It is required not only for size, but also to fetch flags. Region flags 
could be combination of:

#define VFIO_REGION_INFO_FLAG_READ      (1 << 0) /* Region supports read */
#define VFIO_REGION_INFO_FLAG_WRITE     (1 << 1) /* Region supports write */
#define VFIO_REGION_INFO_FLAG_MMAP      (1 << 2) /* Region supports mmap */

Thanks,
Kirti.

>>
>>
>>  >> + * @validate_map_request:	Validate remap pfn request
>>  >> + *				@vdev: vgpu device structure
>>  >> + *				@virtaddr: target user address to start at
>>  >> + *				@pfn: physical address of kernel memory, GPU
>>  >> + *				driver can change if required.
>>  >> + *				@size: size of map area, GPU driver can change
>>  >> + *				the size of map area if desired.
>>  >> + *				@prot: page protection flags for this mapping,
>>  >> + *				GPU driver can change, if required.
>>  >> + *				Returns integer: success (0) or error (< 0)
>>  >
>>  > Was not at all clear to me what this did until I got to patch 2, this
>>  > is actually providing the fault handling for mmap'ing a vGPU mmio BAR.
>>  > Needs a better name or better description.
>>  >
>>
>> If say VMM mmap whole BAR1 of GPU, say 128MB, so fault would occur when
>> BAR1 is tried to access then the size is calculated as:
>> req_size = vma->vm_end - virtaddr
>> Since GPU is being shared by multiple vGPUs, GPU driver might not remap
>> whole BAR1 for only one vGPU device, so would prefer, say map one page
>> at a time.
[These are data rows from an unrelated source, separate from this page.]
DFT results

At the LAK on r2SCAN geometries level, an In atom (bonded to 6 O; 4.00 Å from the defect) at interstitial H (charge -1; as H on metal; nearest metals Ga at 1.7 Å, In at 2.0 Å, Ga at 3.3 Å, In at 3.3 Å and In at 3.4 Å) in a-InGaO (In:Ga = 1:1) (remark: such values missed their lab check, which had only other elements; a learned potential made the glass; usually not the lowest form at this charge) shows a ¹¹⁵In nuclear quadrupole coupling constant (C_Q) of -84 MHz.

At the r2SCAN on r2SCAN+rVV10 geometries level, the reaction Si-C + NH3 → Si-NH2 + H-C of one molecule with one Si-C bond in a-SiBCN containing 8 at.% H (Si28B24N54C8H10 cell) (for one representative 1.88 Å Si–C bond, attacked Si coordinated by 3 N and 1 C, leaving C by 1 B and 3 Si, at 77°, 99° and 115° to the breaking bond) (remark: barely checked against measurements; the glass is a bond-switching model; other bonds change too; this glass's gap and easiest reactions may be those of defects; probably about 0.2 eV too low, to judge by coupled cluster on molecules; the highest of 2 saddles; the H passes by way of another atom; a higher saddle may lie on the way; the search may have missed a lower form; counted from a lower form of the glass) shows a barrier height ΔE‡ relative to the infinitely separated molecule and glass of 3.20 eV.

At the DFT (r2SCAN) level, an O atom (neighbours In at 2.29 Å (which has 6 O), Zn at 2.29 Å (4 O), In at 2.29 Å (5 O), In at 2.32 Å (5 O), In at 2.34 Å (6 O); 2.82 Å from the defect) at an O vacancy (charge +1; the missing O was bonded to 2 In and 1 Ga; nearest metals In at 2.0 Å, Ga at 2.0 Å, In at 2.1 Å, Ga at 3.3 Å and Zn at 3.5 Å) in amorphous InGaZnO4 (cooled at 3 K/ps) (remark: a learned potential made the glass; it may ionize in a larger cell; this form is never the stable one in HSE06) shows an atomic s spin population ρ_s in the PAW sphere of 0.011 electrons and a p contribution to the atom's net spin in its projector augmented-wave (PAW) sphere of 0.079 electrons.

At the LAK ΔSCF on r2SCAN geometries level, an O atom (neighbours Zn at 1.90 Å (which has 4 O), In at 2.15 Å (5 O), In at 2.17 Å (6 O), In at 2.35 Å (6 O)) in amorphous indium gallium zinc oxide with an atomic ratio of In:Ga:Zn = 3:1:2 (defect-free quenched configuration #3) (remark: not checked against measurements; a learned potential made the glass) shows a ΔBE(O 1s) relative to the O mean in the defect-free film of 0.54 eV.

At the r2SCAN+rVV10 on rescaled rev-vdW-DF2 geometries level, a layer of atomic O on the Si-terminated NbSi2(10-12) surface (4.9 O atoms/nm²) (remark: the same calculation in rev-vdW-DF2 missed its lab check on pure metals) shows a mean adsorption energy per O atom (O taken from gaseous H2O minus H2, negative if exothermic) of -1.51 eV.

At the rev-vdW-DF2//r2SCAN+rVV10 level, SiMe3(NEt2) adsorbed on amorphous SiO2 with 4.1 Si-CH3 per nm² (adsorbed as the whole molecule, 0.69 per square nanometre) (remark: not checked against measurements; one small patch, and a learned potential made the glass) shows an energy of adsorption, negative when adsorption is favorable of -0.55 eV.

According to binary-encounter-Bethe (BEB) theory on Hartree-Fock orbitals with an ωB97M-V threshold, gaseous As(SH) (name: (sulfanyl)arsenic) (remark: not checked against measurements) has a maximum total EI cross section of 8.20 Å² and an energy of the electron-impact ionisation cross-section maximum of 56 eV.

According to r2SCAN+rVV10, the reaction Si-H* + SiH3(NiPr2) → Si-SiH3* + HNiPr2 (ligand exchange on a hydrogen-ended surface) on H-terminated Si0.5Ge0.5(100)-(2×1) with one H per dimer atom (in-plane supercell area 1.22 nm²) (remark: not checked against measurements; one random arrangement of the alloy; the by-product is still bonded) has an energy of the adsorbed products relative to the separated reactants, before desorption of -0.03 eV and an energy cost of desorbing the gaseous product from the surface of 0.00 eV.

At the PBE0-D3(BJ)//ωB97X-D3(BJ) level, the gas-phase ion-pair formation e⁻ + Zr(OMe)4 → Zr(OMe)3⁺ + OCH3⁻ + e⁻ (remark: not checked against measurements) shows a thermochemical reaction threshold ΔE(0 K) of 9.14 eV.

According to LAK on r2SCAN geometries, an O atom (bonded to 1 In and 2 Ga; 3.60 Å from the defect) at an O vacancy holding one H (charge -1; as H on metal; the missing O was bonded to 1 In, 1 Ga and 1 Zn; nearest metals In at 2.0 Å, Zn at 2.1 Å, Ga at 2.6 Å, Ga at 3.2 Å and Zn at 3.5 Å) in amorphous indium gallium zinc oxide with an atomic ratio of In:Ga:Zn = 1:2:1 (remark: such values missed their lab check; a learned potential made the glass; metals trap two of the electrons, and in HSE06 such forms are almost never as stable as charge +1; includes a lasting rearrangement of the glass) has a ¹⁷O quadrupolar coupling constant C_Q of 5.32 MHz.

According to ωB97M-V//ωB97X-D3(BJ), the dissociation of SnOF⁻ into SnF and O⁻ in the gas phase (remark: not checked against measurements) has a 0 K dissociation energy of 4.93 eV.

At the RPBE//rev-vdW-DF2 level, AlH3(N(CH3)3) adsorbed on Al/Ni-terminated NiAl(110) precovered with 3.7 (Cp) per nm² (slab cell with a surface area of 1.64 nm²) (remark: the same calculation in rev-vdW-DF2 missed its lab check on clean surfaces) shows an E_ad (negative = bound) of 0.54 eV.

GPU driver returns PAGE_SIZE. This is used by
>> remap_pfn_range(). Now on next access to BAR1 other than that page, we
>> will again get a fault().
>> As the name says this call is to validate from GPU driver for the size
>> and prot of map area. GPU driver can change size and prot for this map area.
>
> Currently we don't require such interface for Intel vGPU. Need to think about
> its rationale carefully (still not clear to me). Jike, do you have any thought on
> this?
>
> Thanks
> Kevin
>